List, in order of appearance, every number or word containing a digit in the article about Bright Computing.

DOCUMENT EXTRACT
--
The latest version of convergence – blending traditional HPC and big data computing into a ‘single’ environment – dominates much of the conversation in the HPC today, including within HPCwire. Elegant unified solutions, certainly at the very high end, are still in the making. That said, Bright Computing is in the thick of efforts to transform clusters and clouds into ‘unified’ platforms comprised of hybrid resources that support both traditional HPC and big data today.
In mid January Bright Computing released version 7.2 of its cluster and cloud management software suite. Last week Bright was awarded a 1.5 million Euros grant from the European Commission Horizon 2020 program Grant around integrating HPC-big data-OpenStack functionalities into its product suite. Sometime in Q1 2016 the company expects to announce more OEM partners, said company founder and CEO Matthijs van Leeuwen. If timing is everything, then the timing seems right for Bright Computing.
--
DATA SUPPLIED
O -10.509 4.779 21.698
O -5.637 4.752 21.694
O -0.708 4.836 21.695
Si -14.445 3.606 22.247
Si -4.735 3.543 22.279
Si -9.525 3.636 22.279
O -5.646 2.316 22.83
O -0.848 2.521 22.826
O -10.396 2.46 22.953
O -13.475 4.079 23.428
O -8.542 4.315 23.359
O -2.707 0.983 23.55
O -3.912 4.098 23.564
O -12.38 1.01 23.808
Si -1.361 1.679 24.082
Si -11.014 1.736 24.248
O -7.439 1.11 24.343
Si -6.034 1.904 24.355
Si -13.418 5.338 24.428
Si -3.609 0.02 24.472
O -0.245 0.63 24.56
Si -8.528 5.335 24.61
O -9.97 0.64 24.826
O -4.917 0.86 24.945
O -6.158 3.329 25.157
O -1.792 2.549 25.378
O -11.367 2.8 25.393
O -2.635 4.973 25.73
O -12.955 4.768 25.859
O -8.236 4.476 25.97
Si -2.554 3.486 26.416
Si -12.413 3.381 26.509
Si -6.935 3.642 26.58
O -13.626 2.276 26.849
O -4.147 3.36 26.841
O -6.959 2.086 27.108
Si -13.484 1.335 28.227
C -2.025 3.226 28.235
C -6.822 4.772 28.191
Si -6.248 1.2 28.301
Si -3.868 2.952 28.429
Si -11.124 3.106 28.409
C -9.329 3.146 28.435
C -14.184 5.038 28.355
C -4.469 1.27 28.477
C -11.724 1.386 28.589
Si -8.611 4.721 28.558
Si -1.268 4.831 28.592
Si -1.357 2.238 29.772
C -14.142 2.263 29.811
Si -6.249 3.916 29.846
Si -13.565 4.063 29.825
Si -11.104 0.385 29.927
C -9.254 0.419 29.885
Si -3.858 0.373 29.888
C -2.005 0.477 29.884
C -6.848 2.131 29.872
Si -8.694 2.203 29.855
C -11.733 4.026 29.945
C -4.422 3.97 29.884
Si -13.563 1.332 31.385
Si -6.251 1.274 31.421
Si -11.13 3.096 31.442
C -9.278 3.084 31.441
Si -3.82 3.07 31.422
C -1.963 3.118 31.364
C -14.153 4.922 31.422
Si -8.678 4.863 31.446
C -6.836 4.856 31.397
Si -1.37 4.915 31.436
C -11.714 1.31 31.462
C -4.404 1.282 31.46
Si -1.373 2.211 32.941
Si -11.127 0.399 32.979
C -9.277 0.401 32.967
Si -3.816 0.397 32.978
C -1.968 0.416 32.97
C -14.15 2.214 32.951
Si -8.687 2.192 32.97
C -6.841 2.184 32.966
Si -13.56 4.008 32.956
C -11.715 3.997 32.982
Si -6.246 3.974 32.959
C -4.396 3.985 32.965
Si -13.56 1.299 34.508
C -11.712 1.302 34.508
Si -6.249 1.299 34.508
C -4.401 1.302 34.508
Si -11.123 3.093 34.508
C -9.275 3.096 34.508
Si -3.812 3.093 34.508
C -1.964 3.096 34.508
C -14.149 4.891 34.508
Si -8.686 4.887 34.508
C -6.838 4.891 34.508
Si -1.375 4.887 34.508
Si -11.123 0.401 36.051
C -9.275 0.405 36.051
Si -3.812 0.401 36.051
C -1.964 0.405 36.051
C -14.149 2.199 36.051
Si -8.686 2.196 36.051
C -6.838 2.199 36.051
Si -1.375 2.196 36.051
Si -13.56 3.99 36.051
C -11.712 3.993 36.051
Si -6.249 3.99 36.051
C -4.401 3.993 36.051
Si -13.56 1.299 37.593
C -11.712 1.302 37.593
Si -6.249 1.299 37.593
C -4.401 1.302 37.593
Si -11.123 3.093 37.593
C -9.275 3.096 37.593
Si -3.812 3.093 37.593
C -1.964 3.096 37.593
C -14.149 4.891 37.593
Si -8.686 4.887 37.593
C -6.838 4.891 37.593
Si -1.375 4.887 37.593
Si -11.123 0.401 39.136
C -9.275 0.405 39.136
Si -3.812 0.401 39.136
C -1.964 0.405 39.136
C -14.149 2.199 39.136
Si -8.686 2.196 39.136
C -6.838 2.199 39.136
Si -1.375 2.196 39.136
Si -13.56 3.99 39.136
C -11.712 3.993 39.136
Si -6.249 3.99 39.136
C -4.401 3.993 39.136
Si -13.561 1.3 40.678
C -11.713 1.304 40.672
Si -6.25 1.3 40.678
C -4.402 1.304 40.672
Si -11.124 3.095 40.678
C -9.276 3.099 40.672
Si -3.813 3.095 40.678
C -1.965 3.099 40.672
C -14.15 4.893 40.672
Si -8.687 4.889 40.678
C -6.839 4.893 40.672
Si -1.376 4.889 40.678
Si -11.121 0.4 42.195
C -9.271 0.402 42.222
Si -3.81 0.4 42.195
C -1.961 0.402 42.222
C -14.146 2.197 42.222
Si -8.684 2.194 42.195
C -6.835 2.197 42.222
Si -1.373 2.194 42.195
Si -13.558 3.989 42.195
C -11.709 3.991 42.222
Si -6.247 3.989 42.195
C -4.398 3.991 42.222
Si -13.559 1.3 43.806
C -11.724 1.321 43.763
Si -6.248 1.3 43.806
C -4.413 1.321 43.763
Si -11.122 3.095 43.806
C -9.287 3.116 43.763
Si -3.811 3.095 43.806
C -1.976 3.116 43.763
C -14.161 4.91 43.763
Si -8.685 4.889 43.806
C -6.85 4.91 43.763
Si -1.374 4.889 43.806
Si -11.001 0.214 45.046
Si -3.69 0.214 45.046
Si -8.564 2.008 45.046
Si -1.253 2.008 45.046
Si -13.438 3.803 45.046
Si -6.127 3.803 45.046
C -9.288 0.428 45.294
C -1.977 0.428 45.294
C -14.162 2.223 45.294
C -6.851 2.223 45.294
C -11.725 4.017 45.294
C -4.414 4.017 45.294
--
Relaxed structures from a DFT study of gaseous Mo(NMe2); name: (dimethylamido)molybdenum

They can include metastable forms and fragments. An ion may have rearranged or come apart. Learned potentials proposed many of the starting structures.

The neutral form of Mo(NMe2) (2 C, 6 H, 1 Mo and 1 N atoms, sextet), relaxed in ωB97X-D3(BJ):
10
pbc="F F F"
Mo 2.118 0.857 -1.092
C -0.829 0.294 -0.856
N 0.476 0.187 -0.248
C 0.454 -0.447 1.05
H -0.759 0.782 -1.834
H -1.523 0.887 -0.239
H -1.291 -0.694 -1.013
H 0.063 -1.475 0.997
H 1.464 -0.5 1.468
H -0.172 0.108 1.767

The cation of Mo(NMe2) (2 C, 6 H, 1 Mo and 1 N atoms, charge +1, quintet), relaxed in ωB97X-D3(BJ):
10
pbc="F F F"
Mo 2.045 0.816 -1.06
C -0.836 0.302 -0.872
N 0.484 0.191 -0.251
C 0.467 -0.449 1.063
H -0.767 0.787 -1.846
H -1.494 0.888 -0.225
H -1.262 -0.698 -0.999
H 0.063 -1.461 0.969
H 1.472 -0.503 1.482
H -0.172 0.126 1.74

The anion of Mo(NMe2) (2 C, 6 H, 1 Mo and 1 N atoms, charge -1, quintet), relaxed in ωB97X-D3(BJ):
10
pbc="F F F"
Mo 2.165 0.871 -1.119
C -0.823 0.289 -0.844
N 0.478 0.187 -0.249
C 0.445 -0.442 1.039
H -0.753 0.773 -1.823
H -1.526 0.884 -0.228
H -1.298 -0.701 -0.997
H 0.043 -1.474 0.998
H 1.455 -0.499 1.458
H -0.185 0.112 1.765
--
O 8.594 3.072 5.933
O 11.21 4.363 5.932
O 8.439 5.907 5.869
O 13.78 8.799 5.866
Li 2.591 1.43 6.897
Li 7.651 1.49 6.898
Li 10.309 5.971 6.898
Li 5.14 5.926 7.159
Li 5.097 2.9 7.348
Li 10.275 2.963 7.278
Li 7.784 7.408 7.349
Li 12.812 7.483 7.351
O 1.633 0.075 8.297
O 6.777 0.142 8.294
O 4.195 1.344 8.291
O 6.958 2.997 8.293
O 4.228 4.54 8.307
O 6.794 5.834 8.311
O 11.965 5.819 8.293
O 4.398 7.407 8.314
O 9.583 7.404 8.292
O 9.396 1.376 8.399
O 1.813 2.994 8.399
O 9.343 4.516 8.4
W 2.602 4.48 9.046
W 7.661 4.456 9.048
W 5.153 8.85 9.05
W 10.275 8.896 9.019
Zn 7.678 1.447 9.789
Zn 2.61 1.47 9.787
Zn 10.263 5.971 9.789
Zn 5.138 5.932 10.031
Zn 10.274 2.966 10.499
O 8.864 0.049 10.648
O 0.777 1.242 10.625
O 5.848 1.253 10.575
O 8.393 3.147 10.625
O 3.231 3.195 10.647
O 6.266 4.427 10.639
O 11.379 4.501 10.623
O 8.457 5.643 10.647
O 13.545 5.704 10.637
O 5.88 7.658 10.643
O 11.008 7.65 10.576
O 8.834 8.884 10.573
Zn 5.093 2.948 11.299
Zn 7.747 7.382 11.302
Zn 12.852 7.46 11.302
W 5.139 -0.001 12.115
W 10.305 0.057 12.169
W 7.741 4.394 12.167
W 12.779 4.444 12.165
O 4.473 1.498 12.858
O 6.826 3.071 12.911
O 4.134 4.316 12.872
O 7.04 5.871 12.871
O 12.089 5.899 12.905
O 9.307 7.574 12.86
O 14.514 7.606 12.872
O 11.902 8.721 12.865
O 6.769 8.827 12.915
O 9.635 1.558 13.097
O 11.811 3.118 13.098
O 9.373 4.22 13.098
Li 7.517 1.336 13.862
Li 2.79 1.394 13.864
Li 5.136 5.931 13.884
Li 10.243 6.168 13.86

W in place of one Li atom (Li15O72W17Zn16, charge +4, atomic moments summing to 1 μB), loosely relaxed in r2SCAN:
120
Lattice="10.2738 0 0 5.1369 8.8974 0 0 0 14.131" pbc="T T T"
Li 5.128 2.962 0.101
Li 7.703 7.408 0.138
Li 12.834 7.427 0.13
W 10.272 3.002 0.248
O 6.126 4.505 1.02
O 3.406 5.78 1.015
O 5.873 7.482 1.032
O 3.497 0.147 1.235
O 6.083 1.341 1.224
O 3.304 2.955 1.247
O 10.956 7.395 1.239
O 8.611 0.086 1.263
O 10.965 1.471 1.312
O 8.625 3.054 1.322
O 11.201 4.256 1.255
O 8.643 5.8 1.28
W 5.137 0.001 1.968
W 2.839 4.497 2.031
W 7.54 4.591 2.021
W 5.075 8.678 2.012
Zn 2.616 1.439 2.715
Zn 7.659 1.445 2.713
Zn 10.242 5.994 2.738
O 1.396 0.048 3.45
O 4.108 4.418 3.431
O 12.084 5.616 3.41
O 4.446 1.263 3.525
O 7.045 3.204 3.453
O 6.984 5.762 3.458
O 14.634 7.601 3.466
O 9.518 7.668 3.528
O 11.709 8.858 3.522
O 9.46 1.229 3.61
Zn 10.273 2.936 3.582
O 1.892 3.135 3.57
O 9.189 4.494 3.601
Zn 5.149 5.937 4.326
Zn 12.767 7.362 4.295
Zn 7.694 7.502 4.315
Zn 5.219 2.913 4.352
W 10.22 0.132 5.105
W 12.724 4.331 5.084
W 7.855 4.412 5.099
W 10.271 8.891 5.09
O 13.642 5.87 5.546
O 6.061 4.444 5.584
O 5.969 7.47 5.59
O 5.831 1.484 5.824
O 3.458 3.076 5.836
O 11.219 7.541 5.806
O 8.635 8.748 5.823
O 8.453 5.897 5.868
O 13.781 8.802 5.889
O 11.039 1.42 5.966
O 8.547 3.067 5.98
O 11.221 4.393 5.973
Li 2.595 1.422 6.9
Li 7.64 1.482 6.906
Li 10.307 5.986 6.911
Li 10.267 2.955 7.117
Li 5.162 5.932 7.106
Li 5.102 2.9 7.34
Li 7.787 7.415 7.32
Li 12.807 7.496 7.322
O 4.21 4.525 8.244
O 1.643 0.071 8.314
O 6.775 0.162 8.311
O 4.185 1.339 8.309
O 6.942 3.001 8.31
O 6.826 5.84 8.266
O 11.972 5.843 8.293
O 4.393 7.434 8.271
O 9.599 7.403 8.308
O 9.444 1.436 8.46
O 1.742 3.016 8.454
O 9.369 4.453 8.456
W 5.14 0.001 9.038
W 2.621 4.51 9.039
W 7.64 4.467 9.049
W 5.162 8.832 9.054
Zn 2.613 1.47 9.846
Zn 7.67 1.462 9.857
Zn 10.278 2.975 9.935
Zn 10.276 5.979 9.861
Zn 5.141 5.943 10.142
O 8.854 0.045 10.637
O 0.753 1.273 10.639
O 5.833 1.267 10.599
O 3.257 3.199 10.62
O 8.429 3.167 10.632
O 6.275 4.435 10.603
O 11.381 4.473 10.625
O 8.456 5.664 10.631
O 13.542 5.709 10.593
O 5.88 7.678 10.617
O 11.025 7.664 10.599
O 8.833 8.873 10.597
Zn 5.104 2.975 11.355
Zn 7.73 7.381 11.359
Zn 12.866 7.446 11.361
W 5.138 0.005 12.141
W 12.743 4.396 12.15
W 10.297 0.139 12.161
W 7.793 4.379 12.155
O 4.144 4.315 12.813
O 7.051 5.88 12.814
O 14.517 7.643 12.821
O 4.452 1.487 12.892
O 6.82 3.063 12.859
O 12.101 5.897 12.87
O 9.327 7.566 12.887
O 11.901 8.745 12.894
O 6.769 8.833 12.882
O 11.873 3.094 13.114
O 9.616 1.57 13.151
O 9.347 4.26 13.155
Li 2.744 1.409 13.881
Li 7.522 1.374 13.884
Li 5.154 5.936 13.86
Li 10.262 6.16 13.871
--
PROBLEM SOLUTION
- 7.2
- 1.5
- 2020
- Q1
- 2016